» Instructions for the task
Exactly as written, repeat all of the records below.

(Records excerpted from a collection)
※ ※ ※

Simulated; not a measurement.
{"formula": "Cu2TiSn", "space_group": "P4/mmm", "property": "Bader charges", "method": {"name": "r²SCAN, with Bader's analysis of the density", "program": "our DFT code", "known_error": "In our tests on over 100 crystals, our DFT code's and VASP's mean charges of an element differed by 0.01 e in the median, and by about 0.3 e at most, in perchlorates, where our DFT code's match a calculation with all the electrons."}, "notes": ["A Bader charge is not an oxidation state: in a salt it's usually smaller, and in an alloy it also counts how the atoms share the space.", "Our own script averages the atoms' charges, and gives any maximum of the density on a bond between two like atoms of a non-metal or metalloid to those atoms.", "Electrons between the atoms, as in an electride, count as an atom's unless the density has a maximum there.", "The values leave out spin–orbit coupling."], "caution": "The crystal's structure or ground state is in some doubt; see the notes after the results.", "values": {"mean_charges_e": {"Cu": -0.45, "Ti": 1.28, "Sn": -0.39}, "mean_basin_volumes_Å3": {"Cu": 14.9, "Ti": 10.9, "Sn": 20.7}}, "structure": {"cell": {"a": 3.959, "c": 3.923}, "sites": [["Cu", "2e", 0, 0.5, 0.5], ["Ti", "1a", 0, 0, 0], ["Sn", "1c", 0.5, 0.5, 0]], "relaxed_in": "r²SCAN", "starting_structure": "a calculated one from the Alexandria database"}, "ground_state": {"method": "r²SCAN", "program": "our DFT code", "energy_above_hull_meV_per_atom": 64, "magnetic_order": "antiferromagnetic"}, "notes_on_the_results": {"notes": ["The remaining notes are on the crystal's structure and ground state.", "Only some starts reach its moments, and DFT often gives such a metal moments that the real one lacks, so this one's may not be real."]}, "run_times": {"this_property": ["Our DFT code, r²SCAN single point with Bader charges (8 atoms, 12×12×12 k-mesh, spin-polarised): 41 s on 16 vCPUs (AMD EPYC)."]}}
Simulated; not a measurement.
{"formula": "Ba3MnTi2O9", "space_group": "P-3m1", "property": "band gap and magnetic moments under pressure", "method": {"name": "r²SCAN+U (U = 1.7 eV on Mn and 1.4 eV on Ti), from cells of slightly less and more volume with the shape and atoms relaxed, at 0 K", "program": "dft", "known_error": "In our tests of r²SCAN on nine mostly stiff crystals without moments, the gap's dE/d ln V was on average 1.0 eV from the measured one and its dE/dP 7 meV per GPa, though a soft crystal's error per GPa can be many times that, and those tests say nothing of a magnet's slopes."}, "notes": ["The remaining notes are on the crystal's structure and ground state.", "In our tests on oxides, the gap in r²SCAN with a U missed measured ones by 0.5 eV on average, and was about as often too wide as too narrow.", "r²SCAN+U can choose the wrong magnetic order, or give one to a crystal that really has none."], "structure": {"cell": {"a": 5.607, "c": 6.868}, "sites": [["Ba", "1a", 0, 0, 0], ["Ba", "2d", "1/3", "2/3", 0.3359], ["Mn", "1b", 0, 0, 0.5], ["Ti", "2d", "1/3", "2/3", 0.8313], ["O", "3e", 0.5, 0, 0], ["O", "6i", 0.1643, 0.8357, 0.6641]], "relaxed_in": "r²SCAN+U (U = 1.7 eV on Mn and 1.4 eV on Ti)", "starting_structure": "a calculated one from the Alexandria database"}, "values": {"gap_slope_with_pressure_meV_per_GPa": 41.1, "gap_slope_with_log_volume_eV": -7.26, "least_direct_gap_slope_with_log_volume_eV": -7.21, "log_moment_slope_with_log_volume": 0.72, "hydrostatic_bulk_modulus_GPa": 177}, "ground_state": {"method": "r²SCAN+U", "program": "dft", "energy_above_hull_meV_per_atom": 43, "band_gap_eV": 1.83, "magnetic_order": "antiferromagnetic"}, "notes_on_the_results": {"notes": ["With 2% less and more volume (steps of 0.02 in ln V), and the shape and atoms relaxed, in the same magnetic order, the pressure changes by +3.70 and −3.37 GPa, which is a bulk modulus of 177 GPa. Each 1% of volume changes a by 0.33% and c by 0.33%.", "The r²SCAN+U gap changes by +146 meV when squeezed and by −144 meV when stretched, so dE/d ln V is −7.26 eV and dE/dP is 41.1 meV per GPa.", "The least direct gap changes by +146 meV when squeezed and by −143 meV when stretched, so its dE/d ln V is −7.21 eV and its dE/dP is 40.8 meV per GPa.", "The integral of the spin density's size, which is 0.23 μB per atom, changes by −1.36% when squeezed and by +1.54% when stretched, so d ln m/d ln V is 0.72."]}, "run_times": {"this_property": ["r²SCAN+U relaxation in a fixed cell, 7 runs (30 atoms, 96 k-points, spin-polarised): from 25 s (4 steps) to 98 s (5 steps) on 16 vCPUs, summing to 6.0 min.", "r²SCAN+U single point with band energies, 3 runs (30 atoms, 96 k-points, bands at 34 k-points, spin-polarised): 23 to 32 s each on 16 vCPUs (AMD EPYC), summing to 79 s.", "Together these used 2.0 vCPU-hours."]}}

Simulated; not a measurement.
{"formula": "GdPdGe", "space_group": "Pmmn", "property": "Bader charges", "method": {"name": "r²SCAN, with Bader's analysis of the density", "program": "our DFT code", "known_error": "In our tests on over 100 crystals, our DFT code's and VASP's mean charges of an element differed by 0.01 e in the median, and by about 0.3 e at most, in perchlorates, where our DFT code's match a calculation with all the electrons."}, "notes": ["Sites are numbered by element in the order of the structure's list, and are given only where an element's atoms differ by 0.05 e or more.", "A Bader charge is not an oxidation state: in a salt it's usually smaller, and in an alloy it also counts how the atoms share the space.", "Our own script averages the atoms' charges, and gives any maximum of the density on a bond between two like atoms of a non-metal or metalloid to those atoms.", "Electrons between the atoms, as in an electride, count as an atom's unless the density has a maximum there.", "The remaining notes are on the crystal's structure and ground state.", "r²SCAN can choose the wrong magnetic order in a metal."], "caution": "The crystal's structure or ground state is in some doubt; see the notes after the results.", "values": {"mean_charges_e": {"Gd": 1.59, "Pd": -0.96, "Ge": -0.63}, "charges_of_unlike_sites_e": {"Ge1": -0.7, "Ge2": -0.56}, "mean_basin_volumes_Å3": {"Gd": 17.3, "Pd": 21.8, "Ge": 20.4}}, "structure": {"origin_choice": 2, "cell": {"a": 4.422, "b": 14.172, "c": 7.597}, "sites": [["Gd", "2a", 0.25, 0.25, 0.2029], ["Gd", "2b", 0.25, 0.75, 0.2105], ["Gd", "4e", 0.25, 0.0019, 0.2852], ["Pd", "4e", 0.25, 0.1411, 0.5759], ["Pd", "4e", 0.25, 0.5961, 0.9181], ["Ge", "4e", 0.25, 0.1058, 0.9079], ["Ge", "4e", 0.25, 0.6542, 0.5902]], "relaxed_in": "r²SCAN", "starting_structure": "a calculated one from the Open Quantum Materials Database"}, "ground_state": {"method": "r²SCAN", "program": "our DFT code", "energy_above_hull_meV_per_atom": 0, "magnetic_order": "antiferromagnetic", "kind_of_order_is_decided_in_this_method": false}, "notes_on_the_results": {"notes": ["The remaining notes are on the crystal's structure and ground state.", "The magnetic order is undecided, since the lowest states are too close to rank with confidence."]}, "run_times": {"this_property": ["Our DFT code, r²SCAN single point with Bader charges (24 atoms, 210 k-points, spin-polarised): 7.5 min on 16 vCPUs (AMD EPYC)."]}}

※ ※ ※

» Exercise result
Simulated; not a measurement.
{"formula": "Cu2TiSn", "space_group": "P4/mmm", "property": "Bader charges", "method": {"name": "r²SCAN, with Bader's analysis of the density", "program": "our DFT code", "known_error": "In our tests on over 100 crystals, our DFT code's and VASP's mean charges of an element differed by 0.01 e in the median, and by about 0.3 e at most, in perchlorates, where our DFT code's match a calculation with all the electrons."}, "notes": ["A Bader charge is not an oxidation state: in a salt it's usually smaller, and in an alloy it also counts how the atoms share the space.", "Our own script averages the atoms' charges, and gives any maximum of the density on a bond between two like atoms of a non-metal or metalloid to those atoms.", "Electrons between the atoms, as in an electride, count as an atom's unless the density has a maximum there.", "The values leave out spin–orbit coupling."], "caution": "The crystal's structure or ground state is in some doubt; see the notes after the results.", "values": {"mean_charges_e": {"Cu": -0.45, "Ti": 1.28, "Sn": -0.39}, "mean_basin_volumes_Å3": {"Cu": 14.9, "Ti": 10.9, "Sn": 20.7}}, "structure": {"cell": {"a": 3.959, "c": 3.923}, "sites": [["Cu", "2e", 0, 0.5, 0.5], ["Ti", "1a", 0, 0, 0], ["Sn", "1c", 0.5, 0.5, 0]], "relaxed_in": "r²SCAN", "starting_structure": "a calculated one from the Alexandria database"}, "ground_state": {"method": "r²SCAN", "program": "our DFT code", "energy_above_hull_meV_per_atom": 64, "magnetic_order": "antiferromagnetic"}, "notes_on_the_results": {"notes": ["The remaining notes are on the crystal's structure and ground state.", "Only some starts reach its moments, and DFT often gives such a metal moments that the real one lacks, so this one's may not be real."]}, "run_times": {"this_property": ["Our DFT code, r²SCAN single point with Bader charges (8 atoms, 12×12×12 k-mesh, spin-polarised): 41 s on 16 vCPUs (AMD EPYC)."]}}
Simulated; not a measurement.
{"formula": "Ba3MnTi2O9", "space_group": "P-3m1", "property": "band gap and magnetic moments under pressure", "method": {"name": "r²SCAN+U (U = 1.7 eV on Mn and 1.4 eV on Ti), from cells of slightly less and more volume with the shape and atoms relaxed, at 0 K", "program": "dft", "known_error": "In our tests of r²SCAN on nine mostly stiff crystals without moments, the gap's dE/d ln V was on average 1.0 eV from the measured one and its dE/dP 7 meV per GPa, though a soft crystal's error per GPa can be many times that, and those tests say nothing of a magnet's slopes."}, "notes": ["The remaining notes are on the crystal's structure and ground state.", "In our tests on oxides, the gap in r²SCAN with a U missed measured ones by 0.5 eV on average, and was about as often too wide as too narrow.", "r²SCAN+U can choose the wrong magnetic order, or give one to a crystal that really has none."], "structure": {"cell": {"a": 5.607, "c": 6.868}, "sites": [["Ba", "1a", 0, 0, 0], ["Ba", "2d", "1/3", "2/3", 0.3359], ["Mn", "1b", 0, 0, 0.5], ["Ti", "2d", "1/3", "2/3", 0.8313], ["O", "3e", 0.5, 0, 0], ["O", "6i", 0.1643, 0.8357, 0.6641]], "relaxed_in": "r²SCAN+U (U = 1.7 eV on Mn and 1.4 eV on Ti)", "starting_structure": "a calculated one from the Alexandria database"}, "values": {"gap_slope_with_pressure_meV_per_GPa": 41.1, "gap_slope_with_log_volume_eV": -7.26, "least_direct_gap_slope_with_log_volume_eV": -7.21, "log_moment_slope_with_log_volume": 0.72, "hydrostatic_bulk_modulus_GPa": 177}, "ground_state": {"method": "r²SCAN+U", "program": "dft", "energy_above_hull_meV_per_atom": 43, "band_gap_eV": 1.83, "magnetic_order": "antiferromagnetic"}, "notes_on_the_results": {"notes": ["With 2% less and more volume (steps of 0.02 in ln V), and the shape and atoms relaxed, in the same magnetic order, the pressure changes by +3.70 and −3.37 GPa, which is a bulk modulus of 177 GPa. Each 1% of volume changes a by 0.33% and c by 0.33%.", "The r²SCAN+U gap changes by +146 meV when squeezed and by −144 meV when stretched, so dE/d ln V is −7.26 eV and dE/dP is 41.1 meV per GPa.", "The least direct gap changes by +146 meV when squeezed and by −143 meV when stretched, so its dE/d ln V is −7.21 eV and its dE/dP is 40.8 meV per GPa.", "The integral of the spin density's size, which is 0.23 μB per atom, changes by −1.36% when squeezed and by +1.54% when stretched, so d ln m/d ln V is 0.72."]}, "run_times": {"this_property": ["r²SCAN+U relaxation in a fixed cell, 7 runs (30 atoms, 96 k-points, spin-polarised): from 25 s (4 steps) to 98 s (5 steps) on 16 vCPUs, summing to 6.0 min.", "r²SCAN+U single point with band energies, 3 runs (30 atoms, 96 k-points, bands at 34 k-points, spin-polarised): 23 to 32 s each on 16 vCPUs (AMD EPYC), summing to 79 s.", "Together these used 2.0 vCPU-hours."]}}

Simulated; not a measurement.
{"formula": "GdPdGe", "space_group": "Pmmn", "property": "Bader charges", "method": {"name": "r²SCAN, with Bader's analysis of the density", "program": "our DFT code", "known_error": "In our tests on over 100 crystals, our DFT code's and VASP's mean charges of an element differed by 0.01 e in the median, and by about 0.3 e at most, in perchlorates, where our DFT code's match a calculation with all the electrons."}, "notes": ["Sites are numbered by element in the order of the structure's list, and are given only where an element's atoms differ by 0.05 e or more.", "A Bader charge is not an oxidation state: in a salt it's usually smaller, and in an alloy it also counts how the atoms share the space.", "Our own script averages the atoms' charges, and gives any maximum of the density on a bond between two like atoms of a non-metal or metalloid to those atoms.", "Electrons between the atoms, as in an electride, count as an atom's unless the density has a maximum there.", "The remaining notes are on the crystal's structure and ground state.", "r²SCAN can choose the wrong magnetic order in a metal."], "caution": "The crystal's structure or ground state is in some doubt; see the notes after the results.", "values": {"mean_charges_e": {"Gd": 1.59, "Pd": -0.96, "Ge": -0.63}, "charges_of_unlike_sites_e": {"Ge1": -0.7, "Ge2": -0.56}, "mean_basin_volumes_Å3": {"Gd": 17.3, "Pd": 21.8, "Ge": 20.4}}, "structure": {"origin_choice": 2, "cell": {"a": 4.422, "b": 14.172, "c": 7.597}, "sites": [["Gd", "2a", 0.25, 0.25, 0.2029], ["Gd", "2b", 0.25, 0.75, 0.2105], ["Gd", "4e", 0.25, 0.0019, 0.2852], ["Pd", "4e", 0.25, 0.1411, 0.5759], ["Pd", "4e", 0.25, 0.5961, 0.9181], ["Ge", "4e", 0.25, 0.1058, 0.9079], ["Ge", "4e", 0.25, 0.6542, 0.5902]], "relaxed_in": "r²SCAN", "starting_structure": "a calculated one from the Open Quantum Materials Database"}, "ground_state": {"method": "r²SCAN", "program": "our DFT code", "energy_above_hull_meV_per_atom": 0, "magnetic_order": "antiferromagnetic", "kind_of_order_is_decided_in_this_method": false}, "notes_on_the_results": {"notes": ["The remaining notes are on the crystal's structure and ground state.", "The magnetic order is undecided, since the lowest states are too close to rank with confidence."]}, "run_times": {"this_property": ["Our DFT code, r²SCAN single point with Bader charges (24 atoms, 210 k-points, spin-polarised): 7.5 min on 16 vCPUs (AMD EPYC)."]}}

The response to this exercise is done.